“Your Brain Is Wrong”

An expert on implicit bias explains how we can all see ourselves—and each other—more clearly.

Tiffany Harper ’05 is the first deputy treasurer, chief of staff, and general counsel with the Chicago treasurer’s office. A Latin American and Caribbean studies major who graduated from Washington University School of Law, she founded the Diverse Attorney Pipeline Program to prompt large firms to hire more lawyers of color. Her “passion project,” she says, is conducting training sessions on implicit bias, including one that she recently held for Dartmouth employees.

When and why did you develop these workshops?
I’ve been doing that work for at least the past six or seven years. I’ve done training on implicit bias, unconscious bias, and anti-racism in the workplace for a number of different kinds of entities, from large governmental agencies, law firms, and corporations to nonprofits. 

What prompted your interest?
It grew out of a lot of things—it’s probably most inherent to who I am. My grandmother picked cotton in Mississippi. She was trying to get to a better life for us, to a place with more opportunity for Black people, more educational opportunities, something better than what she had. She boarded a train to Chicago with her six children, and in the next generation I became a Dartmouth grad. So clearly that was the right decision, to seek more resources, education, more opportunity. I see my work in diversity training as just that. People are seeking out more education, more opportunities to be more inclusive and have a more diverse workplace. 

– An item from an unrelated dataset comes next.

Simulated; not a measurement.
{"property": "XPS core-level shifts at a defect", "host": "silicon", "formula": "Si", "space_group": "Fd-3m", "defect": "an interstitial Ga", "symbol": "Ga_i(+1)", "charge": 1, "series": ["Core-level shifts of Ga in silicon", "Core-level shifts of the host's atoms around an interstitial guest in silicon"], "method": "Every value is calculated by DFT, and not measured, in the plane-wave PAW program VASP 6.6.1. The cell has 216 sites, on a lattice from r²SCAN in our DFT code, with one mean-value k-point, a cutoff of 410 eV, a finer grid for the density than usual and the PAW files Ga_d_GW and Si_GW. The start is the lowest state of this charge in an earlier search of many sites, shapes and spins, in r²SCAN and HSE06. Its relaxation is in the meta-GGA r²SCAN, as a closed shell. That state's bonds, charges and core levels are used to choose at most three atoms, within 5.5 Å of the defect. On that structure, r²SCAN, the screened hybrid HSE06 and the GGA PBEsol give each one's binding energy as the difference of two total energies (ΔSCF), without and with a whole core hole. Its electron leaves the cell, the valence electrons relax, and the atoms and the other core electrons are held. The hole has no spin, and there is no spin–orbit coupling. Such an energy holds a constant of the PAW file, so only its shift is given, from a reference in the same supercell. Our own code aligns each cell with the perfect one by its far atoms' core levels, and takes out the potential of a charged defect's images, as Kumagai and Oba's point charges (Phys. Rev. B 89, 195205) in the crystal's calculated static permittivity. The warm-ups start from neutral atoms' density, which in a charged cell draws a harmless warning from VASP's mixer (BRMIX).", "definitions": "A positive shift is to a higher binding energy. It's that between two peaks of one sample, with one Fermi level, in the limit of few defects. A defect that moves the Fermi level also moves all the peaks together, which isn't counted. A charged defect's own potential is counted, with no screening by free carriers or by a nearby defect of the other sign. The initial-state part is from the Kohn–Sham core level in the ground state, and the screening part is the rest, which is negative where the electrons screen the hole better than at the reference. The final state is the one that an SCF with a closed shell reached, and there are no satellites, widths or intensities. Few atoms lie beside a dilute defect, so a shift doesn't show that its peak could be seen. A small v is a vacancy.", "lab_check": "This method missed its lab check, whose mark was a mean miss of 25%. On 36 shifts of a host's atom with one or two known bonds changed, r²SCAN's mean miss was 0.63 eV, or 56% of the measured shifts' mean size (59% in HSE06 and 52% in PBEsol). Of the 34 that were measured at 0.3 eV or more, it gave 33 the right sign and 1 almost no shift, but it gave the smaller shift of Si–H in silicon the wrong sign. All are lines of O, C, Si, Ge or As, so no metal's line was checked, and none was measured at a lone defect in a bulk crystal. They are of the same bond at a surface, at an interface or in a film, where its strain, screening and charge differ. Our shift was too large in 13 of the 14 where our defect was charged (mostly O–H), and too small in 15 of the 22 where it was neutral. On 6 shifts between two forms of a guest, mostly in heavily doped or implanted samples, r²SCAN's mean miss was 2.55 eV (89%), with every sign right. Most of that miss is from two shifts in SiO₂ between forms of opposite charge, which it made about 2.5 times too large.", "known_error": "In our tests in r²SCAN, a cell about twice as large moved 35 shifts at 16 charged defects by a mean 0.02 eV (1.5% of their mean size) and at most 0.08, and 12 shifts at 6 neutral ones by a mean 0.04 eV (6%) and at most 0.15, at a deep defect in silicon. A cutoff of 600 eV with harder PAW files for the light elements moved 20 shifts by a mean 0.01 eV (0.7%). Like atoms' core levels in the perfect cells differ by up to 0.04 eV, and mostly by under 0.01, so a shift of under 0.1 eV means little. Searching 47 defects again, with three times the random moves, found a state that was over 0.1 eV lower at 5 of their 154 stable charges (3%), all in oxides.", "notes": ["With one k-point, atoms that should be alike beside a deep defect in silicon have differed by up to 0.1 Å, and by 0.27 eV (25 to 50%) in r²SCAN's initial-state shift, and the most shifted of them is the one given.", "In our tests on a few gas molecules, the frozen core of this PAW file for Si made Si 2p shifts about 10% larger than all-electron ΔSCF's in PySCF with bonds to F or Cl, and about 20% with bonds to O."], "lines": [{"line": "Ga 2p", "atom": "Ga1", "which": "the defect's own Ga", "neighbours_in_r²SCAN": "10 Si at 2.49 to 2.78 Å", "against": "the line of Ga_Si(-1) in the same crystal", "shift_eV": {"r²SCAN": 1.75, "HSE06": 1.79, "PBEsol": 1.58}, "agreement_between_methods": "The three methods agree on the sign. They span 0.21 eV, or 12% of their mean size.", "parts_in_r²SCAN_eV": {"initial_state": 1.7, "screening": 0.05}, "alignment_and_images_included_in_r²SCAN_eV": 0.48, "reference_sites_in_r²SCAN": [{"neighbours": "4 Si at 2.38 Å"}]}, {"line": "Si 2p", "atom": "Si5", "which": "the Si whose bonds the defect changes most, or one of several such, which is on or near a site of its own, 2.5 Å from the nearest part of the defect", "neighbours_in_r²SCAN": "4 Si at 2.35 to 2.43 Å and 1 Ga at 2.49 Å", "against": "the line of Si in the perfect crystal", "shift_eV": {"r²SCAN": 0.62, "HSE06": 0.63, "PBEsol": 0.58}, "agreement_between_methods": "The three methods agree on the sign. They span 0.05 eV, or 8% of their mean size.", "parts_in_r²SCAN_eV": {"initial_state": 0.73, "screening": -0.11}, "alignment_and_images_included_in_r²SCAN_eV": 0.25, "reference_sites_in_r²SCAN": [{"neighbours": "4 Si at 2.36 Å"}]}], "structure_in_r²SCAN": {"shape": "One Ga lies between the sites, with 10 Si at 2.49 to 2.78 Å.", "largest_force_eV_per_Å": 0.03, "triplet_above_the_closed_shell_at_this_structure_and_k_point_eV": 1.07, "nearest_and_most_shifted_atoms": {"columns": "atom, x, y and z (Å from the defect's middle), and initial-state shift (eV; Ga 2p and Si 2p) from its own site in the perfect crystal, or for one of the defect's own atoms from its reference", "rows": ["Ga1 0.000 0.000 0.000 +1.70", "Si2 1.440 -1.432 1.433 +0.71", "Si3 -1.434 -1.432 -1.439 +0.71", "Si4 -1.433 1.441 1.433 +0.70", "Si5 1.437 1.439 -1.438 +0.73", "Si6 0.003 -2.773 -0.004 +0.58", "Si7 0.004 0.005 2.774 +0.58", "Si8 -2.774 0.005 -0.004 +0.58", "Si9 2.781 0.003 -0.002 +0.58", "Si10 0.001 0.003 -2.781 +0.57", "Si11 0.002 2.782 -0.002 +0.57", "Si12 -1.372 -4.100 1.372 +0.28", "Si13 -1.372 -1.370 4.101 +0.28", "Si14 -4.101 -1.370 1.372 +0.28", "Si15 1.377 -4.102 -1.377 +0.28", "Si16 1.376 1.378 4.104 +0.28"]}, "references": {"Ga_Si(-1)": "One Ga lies on a 4-fold site of Si, with 4 Si at 2.38 Å."}, "primitive_cell_Å": ["0.0000 2.7221 -2.7221", "-2.7221 -2.7221 0.0000", "0.0000 2.7221 2.7221"], "supercell_matrix": [[-3, -6, -3], [-3, 0, 3], [-3, 0, -3]], "nearest_image_Å": 16.3}, "run_times": ["r²SCAN relaxation in VASP, with core levels and a triplet's single point, 2 runs (216 to 217 atoms): 1,509 to 1,546 s each on 16 vCPUs (AMD EPYC).", "r²SCAN relaxation of the perfect cell in VASP, with core levels (216 atoms): 643 s on 16 vCPUs (AMD EPYC).", "r²SCAN single point in VASP, and its Bader charges in critic2 (216 atoms): 1,472 s on 16 vCPUs (AMD EPYC).", "r²SCAN single points without a core hole and with each, in VASP, from a semilocal warm-up, 3 runs (216 to 217 atoms): 589 to 1,016 s each on 16 vCPUs (AMD EPYC, Intel Xeon).", "r²SCAN single point without a core hole, in VASP, from a semilocal warm-up (216 atoms): 250 s on 16 vCPUs (Intel Xeon).", "HSE06 single point without a core hole, in VASP, from a semilocal warm-up, 3 runs (216 to 217 atoms): 1,165 to 1,440 s each on 16 vCPUs (AMD EPYC, Intel Xeon).", "HSE06 single point with a core hole, in VASP, from a semilocal warm-up, 4 runs (216 to 217 atoms): 1,392 to 2,173 s each on 16 vCPUs (AMD EPYC, Intel Xeon).", "PBEsol single points without a core hole and with each, in VASP, from a semilocal warm-up, 3 runs (216 to 217 atoms): 281 to 796 s each on 16 vCPUs (AMD EPYC, Intel Xeon).", "PBEsol single point without a core hole, in VASP, from a semilocal warm-up (216 atoms): 143 s on 16 vCPUs (Intel Xeon)."]}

How do you define implicit bias?
You can have implicit bias about a number of things. I think that the one that is the most obvious is race, because it’s the one that you can see. Socioeconomic status and age, some other things, might be harder to tell, but race is on the face. You can look at someone and your brain automatically makes some assumptions. I often tell people that a lot of times your brain is wrong. You’re relying on things you’ve been taught by media. You’re relying on stereotypes. So how do you get past allowing your brain to make assumptions and trick you into making a snap-second decision about a person based just on race? That’s a lot of the training that I do, trying to get people to see past that. We’re still not really interacting with people of races different from our own on a daily basis yet. Our children are, but I’m talking about adults. We’re not. 

You have said that everyone has implicit biases, favorable and unfavorable—and that we base thousands of decisions a day on them. Can you really retrain your brain or become more aware of what your unconscious is doing?
You can do both. It’s about changing your routine. The more experiences you have, the more data sets your brain has to rely on. For instance, I’m Black, I have a Black family, I have a Black son. And I spend a lot of time with Black people. But I also spend a ton of time with white people because I’ve worked in workplaces where I’m “the only.” And so I’ve been exposed to different thoughts, different cultures, different routines. My brain is not necessarily going to rely just on my Black experiences. Over time, if you broaden your experiences, if you travel to other countries, if you go to different restaurants for a type of food you’ve never had before, your brain is using all of those data sets to make a determination. If you truly want to retrain your brain, you have to have more diverse experiences. That will eventually change those unconscious decisions that you’re making. Your brain will say, “Hey, you might want to think about that, you might want to ask questions,” over time, as you broaden your experiences. 

Are you finding a new eagerness in people to understand and talk about and adjust their views about race?
Yes. I think the vast majority of people will admit that as a country we haven’t done the work. And a lot of people are taking the first step to say, “I want to do the work.” That’s hopeful for me. They’re saying, “I’m not going to ignore it. I’m going to take a stand and make a choice and deal with my own issues and make the world better.” I have so much hope. It’s hard, though, because racism is not something that you are necessarily consciously taught. If you’re in the car with your mom and a Black man walks by and she locks the door, she didn’t have to say anything—but she taught you something. 

I always encourage people to not take on the shame of racism. It just means you have to unlearn some things that you were subconsciously taught growing up in America.

What do you mean when you say we all have blind spots?
We all have areas of privilege in our lives, all of us, and those tend to be the areas where we have blind spots. Now, I’m not white, and so obviously my race is not a privilege, but I am heterosexual, I’m married, I have an advanced degree, I’m able-bodied, I have no disabilities. Often your blind spots are your areas of privilege. You have to stand outside yourself and your own experience to understand others. Unless you ask someone else, you don’t know what the blind spots are. 

Do you think we are at a turning point in American society? 
Yes, and it’s a significant one. We are at a place where we have to change or we are going to harm ourselves more. We’re still trying to get to a place where our founding documents apply to everyone. I think people see hope that we’ll get there. 

Do you think conversations about race and racism are becoming easier for people? 
I think they’re becoming easier—and that people are getting to a space to understand that having a conversation about race is not a bad thing. That we can celebrate and talk about our differences, and it’s not negative. And I think because there are so many conversations about race happening on so many levels, so many platforms that people who’ve never had a conversation before or people who could ignore it before—they can’t. We’re getting to a place where we can talk about it, and if we can talk about it, we can deal with it.